IT HAS BECOME THE QUICKEST WAY TO FAME IN AMERICA'S GUN culture. And one morning in May 1992 it happened to Louis Katona III, a Bucyrus, Ohio, real estate salesman and part-time police officer. He got to tell all about it when the National Rifle Association flew him to its annual meeting in Phoenix last spring--how agents of the Bureau of Alcohol, Tobacco and Firearms, the "jackbooted fascists" of N.R.A. lore, had raided his home and seized his machine-gun collection. At the time, he estimated the guns' value at about $300,000 and kept them locked inside a walk-in vault in his basement, expecting them one day to pay for the college educations of his son and his second child, whose birth he expected in seven months. One version of what happened next appeared in a recent full-page N.R.A. advertisement: "When shouting and cursing ATF agents rushed into his home to seize his firearms collection, they grabbed his pregnant wife Kim and shoved her into a wall. Within days she suffered a miscarriage." The Katona episode is one of the most vivid horror stories the N.R.A. has been telling lately in its campaign to pillory the ATF. In a lawsuit now pending in Cleveland federal court, the Katonas are charging the ATF with the death of their unborn child and other offenses. But there's much more, or ultimately less, to this story than the N.R.A. would have people understand.
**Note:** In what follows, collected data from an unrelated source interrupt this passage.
Formula & Symmetry & System & Theory & Remark & Result \\
\hline
SiO$_2$ with a Be$_3$Sb overlayer & - & - & ML-r2SCAN & a learned potential made the glass & unrelaxed work of separation 0.84 J/m² \\
AgBeGaTe$_3$ & Cm & - & ML-HSE06 & - & estimated band gap 1.21 eV \\
Na$_2$Ga$_{11}$O$_{17}$ & R$\bar{3}$m & (11$\bar{2}$6) surface plane & ML-r2SCAN & - & adsorption energy of H by r2SCAN -0.95 eV \\
ScAl3 on ZnO(0001) & - & - & ML-r2SCAN with HSE06 band edges & this method failed a lab check & electron barrier -0.62 eV \\
YScGeO$_5$ & I$\bar{4}$c2 & - & ML-DD-r2SCANH with spin-orbit coupling & - & estimated band gap 6.82 eV \\
a-Ge$_{10}$Si$_5$Sb$_{17}$S$_{68}$ (at.%) & - & - & ML-r2SCAN+D3 & a learned potential made the glass & estimated gap without tail states 2.14 eV \\
Ag$_4$Ga & Pna2$_1$ & - & ML-r2SCAN & - & estimated band gap 0.00 eV \\
LiMgGaF$_6$ & P4$_2$nm & - & ML-r2SCAN & - & electronic permittivity by r2SCAN 2.07 \\
TaOF$_3$ (tantalum oxide trifluoride) & P2$_1$/c & F_O–O_F double antisite, charge: 0 & ML-r2SCAN+rVV10 & - & energy to exchange two nearby atoms 0.51 eV \\
Ca$_2$YMgO & P4/mmm & neutral oxygen vacancy (V$_{O}$), in the oxygen-rich limit & ML-r2SCAN & - & defect formation energy 7.01 eV \\
CaPdRh$_2$ & R$\bar{3}$m & (10$\bar{1}$1) surface plane & ML-PBEsol & - & work function 3.09 eV \\
HfSi/N-terminated diamond(001) & - & - & ML-r2SCAN with HSE06 band edges & this method failed a lab check & electron barrier 3.44 eV \\
F-43m GaAs(111)B on I-42d CuPN2(100) & - & - & ML-r2SCAN+rVV10 with HSE06 band edges & - & valence offset (film less substrate) 0.79 eV \\
NaMgCl3 & R-3 & - & ML-HSE06 & - & electronic permittivity 2.59 \\
KHfP$_3$PbS$_{10}$ & Fdd2 & - & ML-HSE06 & - & estimated band gap 3.35 eV \\
Cu$_2$Cr$_3$SnS$_8$ & R$\bar{3}$m & (0001) surface plane & ML-r2SCAN & - & surface energy 0.69 J/m2 \\
Ag$_{23}$PbTcSb$_7$O$_{32}$ & C2 & - & ML-HSE06 & - & estimated band gap 0.60 eV \\
BaSO4 & Cmcm & (011) surface & ML-r2SCAN & - & adsorption energy of C by r2SCAN 4.80 eV \\
BaSiSeS$_2$ & Pnma & - & ML-r2SCAN, averaged at 300 K, over all directions & - & mean hole mass 1.35 mₑ \\
Ir3Al on amorphous HfSiO4 & - & - & ML-r2SCAN & a learned potential made the glass; this method failed a lab check & effective work function 4.74 eV \\
SiO$_2$ with a Ti$_3$W overlayer & - & - & ML-r2SCAN & a learned potential made the glass; this method failed a lab check & effective work function 3.73 eV \\
Hf$_5$Si$_3$B & P6$_3$/mcm & (11$\bar{2}$0) surface plane & ML-PBEsol & - & work function 4.42 eV \\
Sr$_8$PtZr$_7$O$_{24}$ & Fddd & (013) surface plane & ML-r2SCAN & - & surface energy 1.38 J/m2 \\
Ag$_2$CoSnS$_4$ & P$\bar{1}$ & - & ML-r2SCAN+rVV10 & without LO-TO splitting & top optical phonon 346 cm-1 \\
SrAl$_2$Ge$_2$O$_8$ & C2/c & - & ML-r2SCAN & - & mean electron mass 0.46 m_e \\
ScPO$_4$(100) (zircon type)/Bi(0001) interface & - & - & ML-r2SCAN+rVV10 with HSE06 band edges & - & electron barrier 1.91 eV \\
CuAsO$_4$ & C2/m & substitutional fluorine on the oxygen site (F$_{O}$) & ML-HSE06 & further charges may be stable & transition level above valence band (+1/0) 0.98 eV \\
Ga2Al3O8 & C2/m & - & ML-HSE06 & - & estimated band gap 0.00 eV \\
F in the Pd matrix (T = 500 K) & - & - & ML-r2SCAN & - & free energy of segregation to grain boundaries -0.73 eV \\
LuHO (lutetium hydride oxide) & Pnma & - & ML-r2SCAN & - & estimated band gap 3.47 eV \\
eulytite-type bismuth orthogermanate & - & Bi_Ge–Ge_Bi double antisite, charge: 0 & ML-r2SCAN & - & energy to exchange two nearby atoms 2.57 eV \\
Ba7CaCu16O16 & P42/m & - & ML-r2SCAN & - & electronic permittivity 5.55 \\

What prompted the "raid" was Katona's arsenal of machine guns. Under the National Firearms Act of 1934, anyone hoping to buy a machine gun must first fill out a federal authorization and have it signed by the chief law-enforcement officer of the community. Until September 1988 Katona was an auxiliary Bucyrus police officer and took his forms to his boss, Chief Joseph Beran--an immense, bearded man with a shaved head and a passion for Harley-Davidson motorcycles. At one point, Katona claims, the chief presigned a large stack of forms. Beran denies it.
During the summer of 1988, their relationship decayed. The department demanded that Katona turn in an old Bucyrus police chief's badge that his father had bought for him at a gun show. The department claimed it had been stolen long ago from another collector. When Katona refused, he was forced to resign. Meanwhile, Crawford County sheriff Ronny Shawber had persuaded almost all the county's police chiefs to agree to a moratorium on authorizing machine-gun purchases. Beran agreed. In August 1989 he wrote to Katona: "Dear Louis, I'm sorry, but I am not signing these forms any longer." Over the next two years, however, Katona kept buying machine guns and submitting the required forms to ATF, all apparently bearing the chief's signature.
In choosing the targets of its investigations, the ATF relies heavily on tips from local police. In March 1991 the Cleveland office of ATF got a call from Sheriff Shawber, who had come to suspect, erroneously, that out-of-towners were buying machine guns from Louis Katona's father, Louis Katona Jr., a licensed dealer, and then listing false local addresses on their registration forms.